**GOAL OF THE EXERCISE:**
Which lines of the data hold the word "applied"? Copy all of them.

[Dataset entries]
+++

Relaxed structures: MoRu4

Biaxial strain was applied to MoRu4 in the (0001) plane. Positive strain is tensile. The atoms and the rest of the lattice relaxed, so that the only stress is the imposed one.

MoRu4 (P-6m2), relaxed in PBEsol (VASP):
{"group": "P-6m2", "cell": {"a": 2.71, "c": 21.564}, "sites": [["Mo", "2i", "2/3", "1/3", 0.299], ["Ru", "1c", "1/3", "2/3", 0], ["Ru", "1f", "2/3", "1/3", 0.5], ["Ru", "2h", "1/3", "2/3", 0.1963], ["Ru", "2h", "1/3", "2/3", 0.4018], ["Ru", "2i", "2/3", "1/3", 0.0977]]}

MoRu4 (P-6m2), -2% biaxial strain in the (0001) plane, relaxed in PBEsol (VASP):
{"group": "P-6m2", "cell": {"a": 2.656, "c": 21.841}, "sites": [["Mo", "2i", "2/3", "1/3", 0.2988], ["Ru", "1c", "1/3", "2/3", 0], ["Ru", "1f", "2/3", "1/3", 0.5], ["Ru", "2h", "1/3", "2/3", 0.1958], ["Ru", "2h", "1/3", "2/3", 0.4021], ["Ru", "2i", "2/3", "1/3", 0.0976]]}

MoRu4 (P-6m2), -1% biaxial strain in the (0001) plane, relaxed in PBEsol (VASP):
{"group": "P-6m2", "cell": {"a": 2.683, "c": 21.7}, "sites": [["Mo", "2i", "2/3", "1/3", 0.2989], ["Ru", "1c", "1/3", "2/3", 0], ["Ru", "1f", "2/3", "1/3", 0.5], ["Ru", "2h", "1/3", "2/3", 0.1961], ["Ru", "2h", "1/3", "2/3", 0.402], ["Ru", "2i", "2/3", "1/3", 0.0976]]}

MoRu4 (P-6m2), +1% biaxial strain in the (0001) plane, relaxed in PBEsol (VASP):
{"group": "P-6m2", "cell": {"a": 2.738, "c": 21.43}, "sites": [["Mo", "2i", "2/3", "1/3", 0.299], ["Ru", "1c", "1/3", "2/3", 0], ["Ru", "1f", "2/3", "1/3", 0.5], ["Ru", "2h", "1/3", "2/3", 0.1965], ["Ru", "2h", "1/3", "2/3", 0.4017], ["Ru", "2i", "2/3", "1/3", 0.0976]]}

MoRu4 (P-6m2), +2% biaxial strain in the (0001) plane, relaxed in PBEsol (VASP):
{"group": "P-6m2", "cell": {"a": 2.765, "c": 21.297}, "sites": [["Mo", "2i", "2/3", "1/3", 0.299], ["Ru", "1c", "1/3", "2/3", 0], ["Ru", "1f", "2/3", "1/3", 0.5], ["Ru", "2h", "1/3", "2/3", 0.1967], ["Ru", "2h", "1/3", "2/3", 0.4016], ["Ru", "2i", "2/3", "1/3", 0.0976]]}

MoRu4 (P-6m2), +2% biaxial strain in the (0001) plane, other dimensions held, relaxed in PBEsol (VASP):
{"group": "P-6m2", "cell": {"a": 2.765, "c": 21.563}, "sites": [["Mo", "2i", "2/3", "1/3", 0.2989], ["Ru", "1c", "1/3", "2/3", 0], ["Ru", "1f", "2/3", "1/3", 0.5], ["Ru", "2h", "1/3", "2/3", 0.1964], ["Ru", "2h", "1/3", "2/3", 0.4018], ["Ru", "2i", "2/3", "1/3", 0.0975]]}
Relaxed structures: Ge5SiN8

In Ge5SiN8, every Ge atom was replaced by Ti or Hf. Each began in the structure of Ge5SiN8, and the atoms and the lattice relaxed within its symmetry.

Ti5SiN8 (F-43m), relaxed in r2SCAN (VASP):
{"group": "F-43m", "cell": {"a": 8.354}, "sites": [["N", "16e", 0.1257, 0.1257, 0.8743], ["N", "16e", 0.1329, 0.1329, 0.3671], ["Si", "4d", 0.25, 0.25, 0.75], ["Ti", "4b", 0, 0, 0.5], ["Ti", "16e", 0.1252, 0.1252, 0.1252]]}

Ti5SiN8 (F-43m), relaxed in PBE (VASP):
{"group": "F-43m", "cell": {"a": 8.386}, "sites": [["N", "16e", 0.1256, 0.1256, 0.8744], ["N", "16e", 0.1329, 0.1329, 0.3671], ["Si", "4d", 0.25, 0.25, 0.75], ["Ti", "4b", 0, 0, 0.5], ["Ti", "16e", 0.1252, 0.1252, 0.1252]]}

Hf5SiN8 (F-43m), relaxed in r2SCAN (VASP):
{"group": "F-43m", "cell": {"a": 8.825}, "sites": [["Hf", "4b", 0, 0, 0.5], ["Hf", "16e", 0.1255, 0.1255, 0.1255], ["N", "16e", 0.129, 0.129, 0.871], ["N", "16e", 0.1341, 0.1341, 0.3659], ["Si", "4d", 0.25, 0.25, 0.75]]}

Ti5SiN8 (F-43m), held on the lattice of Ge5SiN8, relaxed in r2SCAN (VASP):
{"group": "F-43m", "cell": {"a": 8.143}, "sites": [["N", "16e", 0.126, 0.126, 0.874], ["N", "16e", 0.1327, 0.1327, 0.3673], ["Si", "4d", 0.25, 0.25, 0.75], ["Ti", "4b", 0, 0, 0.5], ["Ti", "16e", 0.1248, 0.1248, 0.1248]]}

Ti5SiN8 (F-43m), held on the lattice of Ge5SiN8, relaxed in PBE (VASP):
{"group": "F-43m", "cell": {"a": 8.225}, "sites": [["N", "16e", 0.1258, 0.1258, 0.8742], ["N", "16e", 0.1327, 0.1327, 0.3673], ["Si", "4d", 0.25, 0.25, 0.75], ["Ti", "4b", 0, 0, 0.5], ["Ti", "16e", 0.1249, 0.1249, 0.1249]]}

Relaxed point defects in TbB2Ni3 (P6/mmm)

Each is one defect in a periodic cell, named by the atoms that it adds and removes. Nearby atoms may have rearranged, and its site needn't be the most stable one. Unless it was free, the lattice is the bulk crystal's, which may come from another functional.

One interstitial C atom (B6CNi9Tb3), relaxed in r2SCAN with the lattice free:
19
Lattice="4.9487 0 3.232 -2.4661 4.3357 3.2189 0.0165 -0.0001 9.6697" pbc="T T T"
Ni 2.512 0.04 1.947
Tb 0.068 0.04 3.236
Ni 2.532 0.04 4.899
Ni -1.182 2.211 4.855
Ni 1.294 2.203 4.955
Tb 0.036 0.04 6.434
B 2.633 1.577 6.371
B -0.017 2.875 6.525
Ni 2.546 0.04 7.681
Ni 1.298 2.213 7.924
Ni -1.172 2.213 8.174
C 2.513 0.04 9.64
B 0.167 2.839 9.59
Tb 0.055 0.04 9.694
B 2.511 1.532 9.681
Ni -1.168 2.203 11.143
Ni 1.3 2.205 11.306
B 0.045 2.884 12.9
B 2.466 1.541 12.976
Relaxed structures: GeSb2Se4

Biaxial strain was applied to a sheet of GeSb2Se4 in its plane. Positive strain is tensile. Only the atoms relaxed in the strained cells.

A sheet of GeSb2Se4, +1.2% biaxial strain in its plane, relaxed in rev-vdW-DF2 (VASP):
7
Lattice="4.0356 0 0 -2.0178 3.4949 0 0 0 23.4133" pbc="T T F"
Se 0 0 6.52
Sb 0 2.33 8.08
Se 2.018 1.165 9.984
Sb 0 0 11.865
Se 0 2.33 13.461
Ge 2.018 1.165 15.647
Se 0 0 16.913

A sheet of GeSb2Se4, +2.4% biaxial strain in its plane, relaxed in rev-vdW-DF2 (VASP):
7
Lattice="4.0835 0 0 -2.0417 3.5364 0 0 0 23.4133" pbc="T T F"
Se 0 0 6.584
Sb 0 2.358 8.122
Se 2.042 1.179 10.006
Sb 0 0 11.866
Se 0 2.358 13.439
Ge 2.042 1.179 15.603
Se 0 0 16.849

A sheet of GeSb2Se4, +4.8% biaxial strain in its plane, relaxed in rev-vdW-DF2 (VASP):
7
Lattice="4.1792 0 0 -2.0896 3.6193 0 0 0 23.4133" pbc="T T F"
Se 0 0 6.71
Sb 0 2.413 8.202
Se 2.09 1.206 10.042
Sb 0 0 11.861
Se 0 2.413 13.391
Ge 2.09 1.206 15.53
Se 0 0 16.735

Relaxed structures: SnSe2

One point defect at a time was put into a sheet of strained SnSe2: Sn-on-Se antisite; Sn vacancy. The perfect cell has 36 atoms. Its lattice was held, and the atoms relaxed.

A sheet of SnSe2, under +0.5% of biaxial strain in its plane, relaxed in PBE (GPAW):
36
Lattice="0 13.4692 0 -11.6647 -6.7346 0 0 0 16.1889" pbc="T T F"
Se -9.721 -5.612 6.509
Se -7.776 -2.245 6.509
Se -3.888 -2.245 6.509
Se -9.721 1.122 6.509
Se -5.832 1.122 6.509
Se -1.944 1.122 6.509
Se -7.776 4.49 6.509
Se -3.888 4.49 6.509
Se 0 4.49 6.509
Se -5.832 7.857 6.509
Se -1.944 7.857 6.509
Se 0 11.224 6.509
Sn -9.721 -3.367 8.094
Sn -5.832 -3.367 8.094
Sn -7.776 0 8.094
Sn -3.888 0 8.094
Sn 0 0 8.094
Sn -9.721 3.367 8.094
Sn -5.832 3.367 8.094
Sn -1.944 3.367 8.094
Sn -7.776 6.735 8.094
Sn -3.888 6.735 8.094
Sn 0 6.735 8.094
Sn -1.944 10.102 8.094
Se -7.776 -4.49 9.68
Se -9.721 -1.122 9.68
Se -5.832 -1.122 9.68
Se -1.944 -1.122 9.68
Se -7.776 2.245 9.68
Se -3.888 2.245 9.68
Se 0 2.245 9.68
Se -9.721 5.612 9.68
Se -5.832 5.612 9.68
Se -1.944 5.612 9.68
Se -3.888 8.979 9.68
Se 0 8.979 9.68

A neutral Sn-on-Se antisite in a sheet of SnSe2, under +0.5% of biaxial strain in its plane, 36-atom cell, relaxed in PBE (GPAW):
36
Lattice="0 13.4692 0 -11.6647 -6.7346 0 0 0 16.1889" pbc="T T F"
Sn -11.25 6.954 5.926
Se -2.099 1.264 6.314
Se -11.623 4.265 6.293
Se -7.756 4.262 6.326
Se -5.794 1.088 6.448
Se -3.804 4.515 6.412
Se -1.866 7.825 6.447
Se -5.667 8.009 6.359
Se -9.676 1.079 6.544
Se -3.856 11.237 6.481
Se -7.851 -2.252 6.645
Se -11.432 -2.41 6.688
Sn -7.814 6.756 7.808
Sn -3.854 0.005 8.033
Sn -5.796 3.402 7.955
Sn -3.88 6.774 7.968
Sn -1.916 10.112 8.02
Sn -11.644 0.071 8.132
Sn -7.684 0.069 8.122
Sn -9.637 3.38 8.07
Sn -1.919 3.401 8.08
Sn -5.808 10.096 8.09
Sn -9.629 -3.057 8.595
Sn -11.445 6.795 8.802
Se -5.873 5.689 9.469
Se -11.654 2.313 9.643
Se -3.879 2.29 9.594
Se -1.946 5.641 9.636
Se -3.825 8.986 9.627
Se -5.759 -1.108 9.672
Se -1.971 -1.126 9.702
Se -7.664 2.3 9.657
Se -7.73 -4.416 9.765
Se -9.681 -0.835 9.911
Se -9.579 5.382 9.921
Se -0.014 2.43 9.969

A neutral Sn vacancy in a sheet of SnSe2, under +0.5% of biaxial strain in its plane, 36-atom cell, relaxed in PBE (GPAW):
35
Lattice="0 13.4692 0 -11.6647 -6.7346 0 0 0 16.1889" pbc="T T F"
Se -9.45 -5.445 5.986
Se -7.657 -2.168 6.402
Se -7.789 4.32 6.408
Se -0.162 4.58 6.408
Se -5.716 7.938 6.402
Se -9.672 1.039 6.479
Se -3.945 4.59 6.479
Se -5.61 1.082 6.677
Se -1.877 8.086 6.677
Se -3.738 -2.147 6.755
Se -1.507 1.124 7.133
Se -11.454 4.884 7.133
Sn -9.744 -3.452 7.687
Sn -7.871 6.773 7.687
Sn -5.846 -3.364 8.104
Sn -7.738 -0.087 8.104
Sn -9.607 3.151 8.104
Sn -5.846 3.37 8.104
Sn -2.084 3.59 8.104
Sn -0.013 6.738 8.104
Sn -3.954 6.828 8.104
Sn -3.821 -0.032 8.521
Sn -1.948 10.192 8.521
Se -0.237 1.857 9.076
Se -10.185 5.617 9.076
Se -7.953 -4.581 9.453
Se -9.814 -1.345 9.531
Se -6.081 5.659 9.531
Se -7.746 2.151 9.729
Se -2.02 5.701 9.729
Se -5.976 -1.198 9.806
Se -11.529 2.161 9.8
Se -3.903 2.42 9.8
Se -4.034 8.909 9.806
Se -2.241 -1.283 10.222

+++

**WRITTEN REPLY:**
Biaxial strain was applied to MoRu4 in the (0001) plane. Positive strain is tensile. The atoms and the rest of the lattice relaxed, so that the only stress is the imposed one.
Biaxial strain was applied to a sheet of GeSb2Se4 in its plane. Positive strain is tensile. Only the atoms relaxed in the strained cells.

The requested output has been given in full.